During this trip, Harrow notices a dead orderly lying in a pool of their own blood. The driver escorts him to a stretch limousine. Inside, Harrow discovers Khonshu and informs the deity that he cannot hurt Harrow or Ammit.
At this point, Khonshu introduces Harrow to his “friend, Jake Lockley.” It’s Spector and Steven’s third personality, one taken straight from the comics. Lockley is the underworld heavy who does the dirty work for Moon Knight since he has all the street connections.
In this instance, his task requires nothing challenging. Lockley merely points the gun at Harrow/Ammit and pulls the trigger. Yes, Khonshu remains in control of one of Spector’s personalities, and it’s been lurking under the surface the whole time.
Many of those blackouts throughout the season weren’t Steven turning into Spector. Instead, the third personality took control to do the dirty stuff. Jack Lockley is the killer of the trio. And he remains fully committed to Khonshu.
That’s where the story ends, with a limo with a license plate of SPKTR leaving the asylum.
Overall, I have to say that I wanted to like Moon Knight more than I actually did. Even modulating my opinions away from the Batman expectations I had at the beginning, I found some of the storytelling trite and predictable.
We’ve all grown to expect a lot from MCU stories, which means they’re in competition with one another, something I regret. Still, I believe that even on its own merits, Moon Knight lacks a certain something that would elevate it in terms of satisfactory viewing.
We have dazzling, award-worthy performances from Oscar Isaac and Ethan Hawke. And the character of Taweret is instantly engaging. I also quite like Layla, whose confusion throughout the story adds to our own.
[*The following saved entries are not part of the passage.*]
Ta2AlC/BeTe (001) Schottky junction / ML-r²SCAN with HSE06 band edges (remark: this method failed a lab check) / electron barrier: 1.73 eV
CuMg2GaS4 in Cm, monoclinic / ML-r²SCAN+rVV10 / hole mass: 1.21 m_e
GaO in P6_3/mmc, hexagonal, N dopant on an O site / ML-r²SCAN+rVV10 with HSE06 band edges (remark: further charges may be stable) / transition level above valence band (+1/0): 0.03 eV
(0001)-oriented Fe2Sc4O9 surface in P-3c1, trigonal / ML-r²SCAN / surface energy: 1.40 J/m2
K2CaZnCl6 in P-42_1c, tetragonal / ML-r²SCAN / electronic permittivity by r2SCAN: 2.65
BaCuAuO4 in C2/m, monoclinic, Ba vacancy hopping, ion charge: 3, path: the easiest / ML-r²SCAN on a learned potential's paths / migration barrier: 1.54 eV
a-SiO2/a-HfO2 heterostructure with a ternary oxide interlayer of 50 cation% Al and 50 cation% Ti at a cation sheet density of 3.6×10¹⁴ cm⁻² / ML-r²SCAN (remark: a learned potential made the glass; this method failed a lab check; the HfO2 is largely crystalline) / threshold shift: 0.081 V
Na3Cl in P4/mmm / ML-r²SCAN+rVV10 / bulk modulus: 12.1 GPa
ZrSiS–InSe monolayer interface / ML-r²SCAN+rVV10 / unrelaxed work of separation: 0.30 J/m²
amorphous Si84Ti16 oxynitride with 14% N / ML-r²SCAN (remark: a learned potential made the glass) / formation energy: -2.62 eV/atom
Na3Sr4LiSb4 in R-3m, rhombohedral / ML-r²SCAN+rVV10 / mean lattice thermal conductivity with one isotope of each element at 300 K by the Boltzmann equation in r2SCAN: 1.60 W/(m K)
(211)-oriented FeOsSc2P surface in Pbcn, orthorhombic / ML-r²SCAN / surface energy: 1.73 J/m2
La2Si2O7 (001) covered by HfGeO4 (001) / ML-r²SCAN+rVV10 (remark: this method failed a lab check) / work of separation: 1.30 J/m²
Mg2TaNi3Sb3 in Cc, monoclinic / ML-r²SCAN / bulk modulus: 113 GPa
Mg3BN3 in P4/mmm, tetragonal, vacant N site / ML-HSE (remark: further charges may be stable) / transition level above valence band (+1/0): 1.18 eV
LuCuS2 in P3m1, trigonal / ML-r²SCAN / electronic permittivity by r2SCAN: 7.67
Tl (0001)/KBr (001) interface / ML-r²SCAN+rVV10 with HSE06 band edges / electron barrier: 2.12 eV
amorphous SiO2/HfO2 with a mixed-oxide dipole layer (50% Ce, 50% Bi) / ML-r²SCAN (remark: a learned potential made the glass; this method failed a lab check; the HfO2 is largely crystalline) / threshold shift: -0.594 V
Pm-3m NbO(100) on P6322 BaAl2O4(0001) / ML-r²SCAN+rVV10 with HSE06 band edges (remark: this method failed a lab check) / electron barrier: 0.96 eV
Sr4RhO6 in R-3c, rhombohedral / ML-r²SCAN+rVV10 / bulk modulus: 111 GPa
In4Ga4Se9S3 in Pnma, orthorhombic / ML-r²SCAN and r²SCAN+rVV10 / electronic permittivity: 6.72
BaTi0.5Ge0.5O3/KTaO3 on GdGaO3(001) / an ML model of a dielectric-dependent hybrid with spin–orbit coupling (remark: this method failed a lab check) / hole barrier from the first layer into the second: 0.36 eV
Ca6TeP4Pd2Pb in Pc, monoclinic / ML-r²SCAN / hole mass: 0.47 m_e
ZnIn11Mo12O48 in P1, triclinic / ML-r²SCANh / estimated band gap: 1.51 eV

Properties predicted by machine learning (not first-principles results):

- Ta2 Te6 V1 [C2/m, monoclinic]: ML-r2SCAN+rVV10 predicted VBM–CBM gap 0.00 eV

Somehow, the sum feels like less than the parts, though. Frankly, this series needs a second season to fill in the blanks and add more sustained and better storytelling. Currently, Isaac has finished his contractual obligations. Still, I expect more since the Lockley reveal feels like a setup rather than a conclusion.
If you want to know all the ways Marvel hinted at Lockley’s presence, the official website has enumerated them. Overall, I’d still give Moon Knight a B+ due to Hawke and Isaac’s work, but I think it’s my least favorite of the live-action MCU shows thus far.